Plans to remove a racial slur from Mark Twain's Adventures Of Huckleberry Finn and Tom Sawyer in an effort not to offend readers has been sharply criticised by literary commentators.
Twain scholar Alan Gribben, who is working with NewSouth Books in Alabama to publish a combined volume of the books, said the word "nigger" appeared 219 times in Huck Finn and four times in Tom Sawyer.
He said the word put the books in danger of joining the list of literary classics that Twain once humorously defined as those “which people praise and don’t read”. The N-word will now be replaced with “slave”.
“It’s such a shame that one word should be a barrier between a marvellous reading experience and a lot of readers,” Mr Gribben said.
In addition to replacing the N-word, Mr Gribben changes the villain in Tom Sawyer from Injun Joe to Indian Joe and "half-breed" becomes "half-blood".
Yet Twain was particular about his words.
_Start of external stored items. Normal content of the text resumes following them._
compound  space group  case  method  remark  result
grattarolaite (Fe<sub>3</sub>O<sub>7</sub>P)  R3m  temp. 600 K  r²SCAN+U  -  κ<sub>L</sub> 2.1 W/(m·K); phonon thermal conductivity of the isotopically pure crystal 2.1 W/(m·K); lattice thermal conductivity at a grain size of 100 nm 1.9 W/(m·K); lattice contribution to the thermal diffusivity 0.67 mm²/s; isochoric heat capacity Cv 3.18 MJ/(m³ K); heat-capacity-weighted mean anharmonic linewidth relative to frequency (%) 7.2
LiHSeO3  P212121  -  DFT-r2SCAN  -  average Li vibrational frequency ω<sub>av</sub> 407 1/cm; average H vibrational frequency ω<sub>av</sub> 1619 1/cm; average Se vibrational frequency ω<sub>av</sub> 241 1/cm; average O vibrational frequency ω<sub>av</sub> 423 1/cm
BiTeO<sub>4</sub>  Cc  -  DFT-r2SCAN  signs depend on the cell's orientation  piezo constant e31 0.00 C/m2; piezo constant e32 -0.22 C/m2; piezo constant e33 -2.05 C/m2; piezo constant e35 -0.86 C/m2
FeLiSiO<sub>4</sub>  Pc  -  r²SCAN+U and HSE06  signs depend on the cell's orientation  piezo constant e31 0.08 C/m2; piezo constant e32 -0.05 C/m2; piezo constant e33 0.05 C/m2; piezo constant e35 0.14 C/m2
Ba2TiSi2O8  P4bm  Ba 3d5/2 core level  DFT-HSE06  -  binding energy relative to the valence band maximum 773.11 eV
D022 Al<sub>3</sub>Ta  I4/mmm  -  DFT-r2SCAN  -  nearest-neighbour spacing d(Al–Al) 2.71 Å; shortest Ta–Al bond length 2.71 Å
ε-SnCu<sub>3</sub>  Pmmn  temp. 300 K  DFT-r2SCAN  -  cubic-to-harmonic force ratio in percent at classical thermal displacements 24; 4ph percentage of the scattering rate of heat-carrying modes 14; tunnelling contribution as a percentage of thermal conductivity 17
PdAg<sub>2</sub>P<sub>2</sub>O<sub>7</sub>  C2/c  -  DFT-r2SCAN  -  formation energy -1.5 eV per atom
RuTiBiO<sub>6</sub>  P312  temp. 300 K  DFT-r2SCAN  -  phonon frequency at 50% of cumulative κ<sub>lat</sub> (grain size 100 nm) 81 1/cm; phonon frequency at 90% of cumulative κ<sub>lat</sub> (grain size 100 nm) 305 1/cm
wurtz-stannite CdAg<sub>2</sub>SiS<sub>4</sub>  -  -  DFT-r2SCAN  -  largest component of the Pockels tensor 3.25 pm/V; maximum n³r 47.6 pm/V; maximum electro-optic figure of merit n³r/ε (ε along the field) 5.31 pm/V
AlIn<sub>7</sub>P<sub>8</sub>  F-43m  mobile holes (h⁺)  r²SCAN with spin–orbit coupling  -  (PF/τ)_max (300 K) 15 ×10¹⁰ W/(m K² s); (PF/τ)_max (600 K) 44 ×10¹⁰ W/(m K² s); (PF/τ)_max (900 K) 71 ×10¹⁰ W/(m K² s)
Rh2(SeO3)3  P63/m  -  DFT-r2SCAN  -  electron–LO-phonon coupling constant α<sub>e</sub> 1.63; stabilisation energy of the electron polaron 114 meV; conduction-band polaron mass 3.9 m₀; average longitudinal optical (LO) phonon energy 68 meV
KAsOF<sub>4</sub>  P2<sub>1</sub>/c  mobile holes (h⁺)  HSE06 with spin–orbit coupling  The holes are so heavy that they may hop rather than move in bands, which the calculation assumes  thermopower at 600 K for a doping level of 1e+18 cm⁻³ 816 μV K⁻¹; thermopower at 600 K for a doping level of 1e+19 cm⁻³ 617 μV K⁻¹; thermopower at 600 K for a doping level of 1e+20 cm⁻³ 419 μV K⁻¹; thermopower at 600 K for a doping level of 1e+21 cm⁻³ 221 μV K⁻¹
tuite (Ca<sub>3</sub>P<sub>2</sub>O<sub>8</sub>)  -  mobile holes (h⁺)  r²SCAN with spin–orbit coupling  -  thermopower at 900 K for a doping level of 1e+18 cm⁻³ 862 μV K⁻¹; thermopower at 900 K for a doping level of 1e+19 cm⁻³ 663 μV K⁻¹; thermopower at 900 K for a doping level of 1e+20 cm⁻³ 465 μV K⁻¹; thermopower at 900 K for a doping level of 1e+21 cm⁻³ 268 μV K⁻¹
SnGaAgTe<sub>4</sub>  I-4  mobile holes (h⁺)  HSE06 with spin–orbit coupling  -  thermopower at 600 K for a doping level of 1e+18 cm⁻³ 480 μV K⁻¹; thermopower at 600 K for a doping level of 1e+19 cm⁻³ 295 μV K⁻¹; thermopower at 600 K for a doping level of 1e+20 cm⁻³ 163 μV K⁻¹; thermopower at 600 K for a doping level of 1e+21 cm⁻³ 75 μV K⁻¹
Cu2CdGeSeS3  Cm  -  r²SCAN with spin–orbit coupling  The undoped crystal's own electrons and holes change the coefficient by 10 μV/K or more up to 10¹⁸ per cm³ at 600 K and up to 10¹⁹ at 900 K, and the second set's often at heavier doping and lower temperature too. Those values, of which some even have their sign reversed, hang on the gap, and on giving electrons and holes the same relaxation time. r2SCAN usually makes a gap too narrow. HSE06 gives these bands a gap of 1.40 eV  Seebeck coefficient α at 600 K without doping -339 μV K⁻¹; Seebeck coefficient α at 900 K without doping -216 μV K⁻¹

In a letter in 1888, he said “the difference between the almost right word and the right word is really a large matter”.
He said it was “the difference between the lightning bug and the lightning”.
The book is not due to be published until February, at a mere 7,500 copies, but Mr Gribben has already received a flood of hateful e-mails accusing him of desecrating the novels.
He said the emails proved the N-word made people uncomfortable. “Not one of them mentions the word. They dance around it,” he said.
Another Twain scholar, professor Stephen Railton at the University of Virginia, said Mr Gribben was well respected, but called the new version “a terrible idea”.
The language depicted America’s past, Mr Railton said, and the revised book was not being true to the period in which Twain was writing.
Mr Railton has an unaltered version of Huck Finn coming out later this year that includes context for schools to explore racism and slavery in the book.
"If we can't do that in the classroom, we can't do that anywhere," he said. He said Mr Gribben was not the first to alter Huck Finn. John Wallace, a teacher at the Mark Twain Intermediate School in northern Virginia, published a version of about 20 years ago that used "slave".
“His book had no traction,” Mr Railton said.
Mr Gribben (69) an English professor at Auburn University Montgomery, said he would have opposed the change for much of his career, but began using “slave” during public readings and found audiences more accepting.
He decided to pursue the revised edition after middle and high school teachers lamented that they could no longer assign the books. Some parents and students have called for the removal of Huck Finn from reading lists for more than half a century.
In 1957, the New York City Board of Education removed it from the approved textbook lists of elementary and junior high schools, but it could be taught in high school and bought for school libraries.
In 1998, parents in Tempe, Arizona, sued the local high school over the book’s inclusion on a required reading list. The case went as far as a federal appeals court; the parents lost.
Published in the US in 1885, Huck Finn is the fourth most banned book in schools, according to Banned In The USA by Herbert Foerstal, a retired college librarian who has written several books on constitutional freedom of speech issues.
Mr Gribben conceded the edited text lost some of the caustic sting but said: “I want to provide an option for teachers and other people not comfortable with 219 instances of that word.”